§ TASK BRIEF
Your answer is every line of the material below in which the string "orthorhombic" occurs.

§ DATA FOR THIS EXERCISE
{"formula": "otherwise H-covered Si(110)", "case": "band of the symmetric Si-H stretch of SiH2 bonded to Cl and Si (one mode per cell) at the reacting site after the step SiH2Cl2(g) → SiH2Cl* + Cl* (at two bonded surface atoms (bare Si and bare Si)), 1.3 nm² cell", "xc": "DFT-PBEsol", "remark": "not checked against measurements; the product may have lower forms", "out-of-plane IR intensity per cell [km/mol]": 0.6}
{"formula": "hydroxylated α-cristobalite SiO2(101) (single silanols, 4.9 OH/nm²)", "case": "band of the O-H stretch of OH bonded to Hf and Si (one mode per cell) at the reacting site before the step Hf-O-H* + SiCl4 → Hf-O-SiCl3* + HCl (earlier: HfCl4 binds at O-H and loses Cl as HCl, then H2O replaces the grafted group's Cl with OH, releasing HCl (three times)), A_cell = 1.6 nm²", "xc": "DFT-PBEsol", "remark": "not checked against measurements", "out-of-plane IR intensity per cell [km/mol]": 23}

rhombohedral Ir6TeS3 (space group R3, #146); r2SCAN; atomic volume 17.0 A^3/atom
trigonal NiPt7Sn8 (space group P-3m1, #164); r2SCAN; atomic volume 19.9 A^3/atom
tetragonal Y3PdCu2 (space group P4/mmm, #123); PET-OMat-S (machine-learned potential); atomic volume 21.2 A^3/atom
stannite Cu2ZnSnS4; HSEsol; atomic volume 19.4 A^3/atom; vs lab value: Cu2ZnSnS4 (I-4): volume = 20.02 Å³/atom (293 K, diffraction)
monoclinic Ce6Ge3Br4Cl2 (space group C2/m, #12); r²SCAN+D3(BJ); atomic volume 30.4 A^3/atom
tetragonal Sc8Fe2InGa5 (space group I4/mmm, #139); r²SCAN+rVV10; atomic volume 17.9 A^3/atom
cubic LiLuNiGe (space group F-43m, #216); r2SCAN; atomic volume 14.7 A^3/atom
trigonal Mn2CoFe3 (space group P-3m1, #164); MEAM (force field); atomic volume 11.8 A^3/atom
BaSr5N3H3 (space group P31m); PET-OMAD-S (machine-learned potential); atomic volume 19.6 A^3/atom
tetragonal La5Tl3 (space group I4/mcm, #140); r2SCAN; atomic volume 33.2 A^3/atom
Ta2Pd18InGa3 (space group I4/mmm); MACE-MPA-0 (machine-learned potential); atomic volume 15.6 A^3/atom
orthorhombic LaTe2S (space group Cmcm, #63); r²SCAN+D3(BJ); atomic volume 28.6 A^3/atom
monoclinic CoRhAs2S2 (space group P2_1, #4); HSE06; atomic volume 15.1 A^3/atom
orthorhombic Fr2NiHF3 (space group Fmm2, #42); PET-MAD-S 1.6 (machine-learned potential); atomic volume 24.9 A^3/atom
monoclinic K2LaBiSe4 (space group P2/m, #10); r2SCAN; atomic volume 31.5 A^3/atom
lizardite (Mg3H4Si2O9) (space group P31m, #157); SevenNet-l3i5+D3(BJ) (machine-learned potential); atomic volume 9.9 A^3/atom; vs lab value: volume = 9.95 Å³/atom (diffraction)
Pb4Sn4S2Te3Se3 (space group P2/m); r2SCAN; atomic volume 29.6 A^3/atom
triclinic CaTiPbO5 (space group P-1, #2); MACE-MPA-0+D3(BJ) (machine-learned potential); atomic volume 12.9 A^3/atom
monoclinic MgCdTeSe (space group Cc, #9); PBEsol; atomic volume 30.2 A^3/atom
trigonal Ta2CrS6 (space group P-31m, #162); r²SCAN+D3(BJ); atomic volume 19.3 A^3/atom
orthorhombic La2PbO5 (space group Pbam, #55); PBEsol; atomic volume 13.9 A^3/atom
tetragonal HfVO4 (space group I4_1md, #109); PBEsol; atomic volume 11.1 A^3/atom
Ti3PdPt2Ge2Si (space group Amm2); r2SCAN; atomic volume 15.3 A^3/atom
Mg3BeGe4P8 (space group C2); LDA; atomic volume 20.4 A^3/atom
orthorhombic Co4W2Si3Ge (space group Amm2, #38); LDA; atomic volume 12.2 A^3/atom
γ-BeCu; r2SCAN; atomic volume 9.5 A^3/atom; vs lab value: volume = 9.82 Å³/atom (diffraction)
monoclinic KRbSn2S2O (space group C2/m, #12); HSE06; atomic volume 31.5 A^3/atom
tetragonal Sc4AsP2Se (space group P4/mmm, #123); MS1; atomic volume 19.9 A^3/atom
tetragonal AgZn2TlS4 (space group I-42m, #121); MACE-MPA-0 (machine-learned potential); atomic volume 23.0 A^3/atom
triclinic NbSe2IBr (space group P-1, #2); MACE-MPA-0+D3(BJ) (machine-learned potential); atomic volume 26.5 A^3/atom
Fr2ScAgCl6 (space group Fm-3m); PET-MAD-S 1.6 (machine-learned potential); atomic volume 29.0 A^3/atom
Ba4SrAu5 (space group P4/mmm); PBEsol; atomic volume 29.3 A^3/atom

§ REPLY TO THE EXERCISE
orthorhombic LaTe2S (space group Cmcm, #63); r²SCAN+D3(BJ); atomic volume 28.6 A^3/atom
orthorhombic Fr2NiHF3 (space group Fmm2, #42); PET-MAD-S 1.6 (machine-learned potential); atomic volume 24.9 A^3/atom
orthorhombic La2PbO5 (space group Pbam, #55); PBEsol; atomic volume 13.9 A^3/atom
orthorhombic Co4W2Si3Ge (space group Amm2, #38); LDA; atomic volume 12.2 A^3/atom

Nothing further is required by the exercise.